→ GIVEN PASSAGE
"""
In data analysis, funnel analysis is an important tool for measuring and optimizing the conversion rates of users in a specific process. Retention analysis can be used to measure the continuous use of a product or service by users. Funnel analysis and retention analysis are critical indicators for assessing product health and user satisfaction. Funnel analysis functions and retention functions are designed to process and analyze data in such scenarios. You can use the functions to simplify the query process and improve efficiency. This topic describes how to use funnel analysis functions and retention functions in different scenarios.
Background information
An event represents a specific or series of meaningful behaviors of a user, such as downloading, registering with, and logging on to a game app. The actual use process of the user can be restored by analyzing various behavioral data of the user. This improves product conversion rates and promotes business growth. Common user behavior analysis includes event analysis, funnel analysis, and retention analysis. Funnel analysis and retention analysis are the most common types of user behavior analysis.
Funnel analysis: an analysis model that can be used to analyze the conversion status of users at various stages of a process. This model analyzes the conversion rate of user behavior at each stage to measure the corresponding performance. This way, you can take specific measures to optimize user experience on products to increase conversion rates.
Retention analysis: an analysis model that can be used to assess user engagement and stickiness. This model helps you calculate the number of users who remain engaged with your product after they initially sign up or begin to use your product. Then, you can assess the value of the product to users.
Funnel analysis functions
Definition
Funnel analysis is used to calculate the completion rate of users from the first step to the last step of a series of predefined steps. A funnel analysis function calculates the maximum number of consecutive events starting from the first event of an event chain within a sliding time window. The following rules apply to a funnel analysis function:
The function checks against the first step of the event chain. If the data contains an event that meets the condition of the first step, the function increments the counter by 1 and sets the corresponding event time as the start time of the sliding window. If no matching event is found in the data for the first step, the function returns 0.
Within the sliding window, the counter is incremented if the events in the event chain occur in order. Outside the sliding window, the counter is no longer incremented.
If multiple event chains meet the specified steps of the event chain, the function outputs the longest event chain.
Syntax
SELECT windowFunnel(time_frame, mode, time, ARRAY[Cond1,Cond2,...CondN])
"""
In the funnel analysis text, what does a funnel analysis function return when no event in the data matches the condition of the first step?

→ LISTED RECORDS
"""
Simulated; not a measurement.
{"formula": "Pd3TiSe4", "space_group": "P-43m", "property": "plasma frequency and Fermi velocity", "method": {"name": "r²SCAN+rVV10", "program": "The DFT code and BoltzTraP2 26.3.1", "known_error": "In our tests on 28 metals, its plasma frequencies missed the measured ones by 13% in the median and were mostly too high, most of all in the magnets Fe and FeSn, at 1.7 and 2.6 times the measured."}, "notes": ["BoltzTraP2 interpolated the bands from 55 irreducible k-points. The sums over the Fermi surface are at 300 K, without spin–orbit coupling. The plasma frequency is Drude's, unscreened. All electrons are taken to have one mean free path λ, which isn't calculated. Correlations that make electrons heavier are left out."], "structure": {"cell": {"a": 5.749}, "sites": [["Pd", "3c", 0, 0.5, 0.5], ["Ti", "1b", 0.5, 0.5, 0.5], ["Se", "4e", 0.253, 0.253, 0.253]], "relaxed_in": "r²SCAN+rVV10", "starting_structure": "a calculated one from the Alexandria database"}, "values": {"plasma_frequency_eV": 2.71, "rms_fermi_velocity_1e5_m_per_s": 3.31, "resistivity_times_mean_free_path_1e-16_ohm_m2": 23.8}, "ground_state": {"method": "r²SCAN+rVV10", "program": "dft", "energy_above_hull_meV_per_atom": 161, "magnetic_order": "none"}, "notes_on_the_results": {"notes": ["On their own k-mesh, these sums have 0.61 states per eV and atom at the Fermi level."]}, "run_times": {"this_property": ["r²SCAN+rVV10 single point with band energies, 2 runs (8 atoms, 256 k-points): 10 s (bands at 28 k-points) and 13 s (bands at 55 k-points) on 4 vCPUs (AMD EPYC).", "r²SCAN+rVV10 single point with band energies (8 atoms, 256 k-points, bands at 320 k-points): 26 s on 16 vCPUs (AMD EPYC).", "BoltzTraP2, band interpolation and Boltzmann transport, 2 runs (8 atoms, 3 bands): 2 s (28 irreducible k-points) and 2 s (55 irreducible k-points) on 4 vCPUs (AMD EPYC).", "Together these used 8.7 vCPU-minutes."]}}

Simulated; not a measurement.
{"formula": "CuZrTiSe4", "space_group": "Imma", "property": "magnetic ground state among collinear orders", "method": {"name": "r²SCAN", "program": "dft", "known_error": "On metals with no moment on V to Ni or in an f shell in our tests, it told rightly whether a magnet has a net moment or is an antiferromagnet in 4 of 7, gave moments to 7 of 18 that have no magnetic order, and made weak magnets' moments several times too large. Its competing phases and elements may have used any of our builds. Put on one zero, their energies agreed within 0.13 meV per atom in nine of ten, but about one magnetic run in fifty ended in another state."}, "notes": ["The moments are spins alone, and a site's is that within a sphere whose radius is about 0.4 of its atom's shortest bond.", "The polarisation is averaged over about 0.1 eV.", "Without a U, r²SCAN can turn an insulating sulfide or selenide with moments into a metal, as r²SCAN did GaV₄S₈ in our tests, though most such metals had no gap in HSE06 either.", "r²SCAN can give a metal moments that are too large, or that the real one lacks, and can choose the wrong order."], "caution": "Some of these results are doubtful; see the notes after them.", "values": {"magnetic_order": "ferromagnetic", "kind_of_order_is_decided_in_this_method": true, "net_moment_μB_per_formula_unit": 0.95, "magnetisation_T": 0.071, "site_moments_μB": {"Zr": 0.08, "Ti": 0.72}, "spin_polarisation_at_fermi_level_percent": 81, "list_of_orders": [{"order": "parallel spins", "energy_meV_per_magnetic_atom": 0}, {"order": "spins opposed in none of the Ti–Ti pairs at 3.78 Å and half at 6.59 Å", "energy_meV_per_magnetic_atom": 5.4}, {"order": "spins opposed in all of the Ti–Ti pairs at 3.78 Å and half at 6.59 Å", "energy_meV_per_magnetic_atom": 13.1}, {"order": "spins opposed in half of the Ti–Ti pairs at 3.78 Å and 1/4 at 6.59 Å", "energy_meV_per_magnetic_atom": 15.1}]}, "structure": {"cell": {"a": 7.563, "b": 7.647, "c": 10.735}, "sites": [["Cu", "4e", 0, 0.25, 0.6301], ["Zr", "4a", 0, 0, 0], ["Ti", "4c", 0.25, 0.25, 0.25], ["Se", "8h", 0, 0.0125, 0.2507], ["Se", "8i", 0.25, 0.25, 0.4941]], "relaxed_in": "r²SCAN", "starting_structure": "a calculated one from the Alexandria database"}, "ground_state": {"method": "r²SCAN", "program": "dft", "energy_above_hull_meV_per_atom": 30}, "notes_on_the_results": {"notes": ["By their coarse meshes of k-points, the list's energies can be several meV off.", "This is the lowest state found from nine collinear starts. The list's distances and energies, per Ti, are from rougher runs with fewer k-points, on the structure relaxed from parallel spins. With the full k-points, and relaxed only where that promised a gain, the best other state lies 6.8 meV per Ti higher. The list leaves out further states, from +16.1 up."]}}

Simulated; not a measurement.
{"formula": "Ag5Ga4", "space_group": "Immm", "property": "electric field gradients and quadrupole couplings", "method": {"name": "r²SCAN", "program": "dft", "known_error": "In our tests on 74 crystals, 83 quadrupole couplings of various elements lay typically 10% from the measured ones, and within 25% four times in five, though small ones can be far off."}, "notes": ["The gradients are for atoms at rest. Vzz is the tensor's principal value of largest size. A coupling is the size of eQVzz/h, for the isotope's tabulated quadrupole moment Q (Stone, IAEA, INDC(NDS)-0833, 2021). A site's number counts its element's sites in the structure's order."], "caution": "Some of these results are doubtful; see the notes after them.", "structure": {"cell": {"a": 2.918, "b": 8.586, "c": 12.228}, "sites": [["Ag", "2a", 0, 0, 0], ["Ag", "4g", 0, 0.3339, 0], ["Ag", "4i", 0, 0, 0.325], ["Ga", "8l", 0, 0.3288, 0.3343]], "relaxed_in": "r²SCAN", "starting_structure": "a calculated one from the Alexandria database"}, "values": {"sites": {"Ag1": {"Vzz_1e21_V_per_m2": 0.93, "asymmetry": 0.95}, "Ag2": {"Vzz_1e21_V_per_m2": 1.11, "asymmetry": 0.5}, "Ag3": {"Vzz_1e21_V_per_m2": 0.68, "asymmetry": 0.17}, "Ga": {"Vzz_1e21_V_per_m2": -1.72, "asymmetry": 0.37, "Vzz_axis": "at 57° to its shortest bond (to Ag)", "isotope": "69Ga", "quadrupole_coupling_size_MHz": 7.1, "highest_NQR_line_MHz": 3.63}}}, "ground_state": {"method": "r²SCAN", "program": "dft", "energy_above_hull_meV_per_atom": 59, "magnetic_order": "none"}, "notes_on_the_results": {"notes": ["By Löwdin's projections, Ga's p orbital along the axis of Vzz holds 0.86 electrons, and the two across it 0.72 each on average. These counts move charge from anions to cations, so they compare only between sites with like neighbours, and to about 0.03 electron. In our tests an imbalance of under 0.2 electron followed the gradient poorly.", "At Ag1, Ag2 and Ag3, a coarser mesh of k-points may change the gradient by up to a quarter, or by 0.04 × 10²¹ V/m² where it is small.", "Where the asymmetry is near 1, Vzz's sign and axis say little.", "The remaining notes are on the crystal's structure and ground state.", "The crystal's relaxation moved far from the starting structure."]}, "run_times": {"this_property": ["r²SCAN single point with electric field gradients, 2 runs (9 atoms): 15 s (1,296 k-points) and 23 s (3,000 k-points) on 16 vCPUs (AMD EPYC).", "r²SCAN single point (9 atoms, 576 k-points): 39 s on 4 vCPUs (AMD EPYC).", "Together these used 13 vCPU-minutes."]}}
"""
→ OUTPUT OF THE TASK
It returns 0.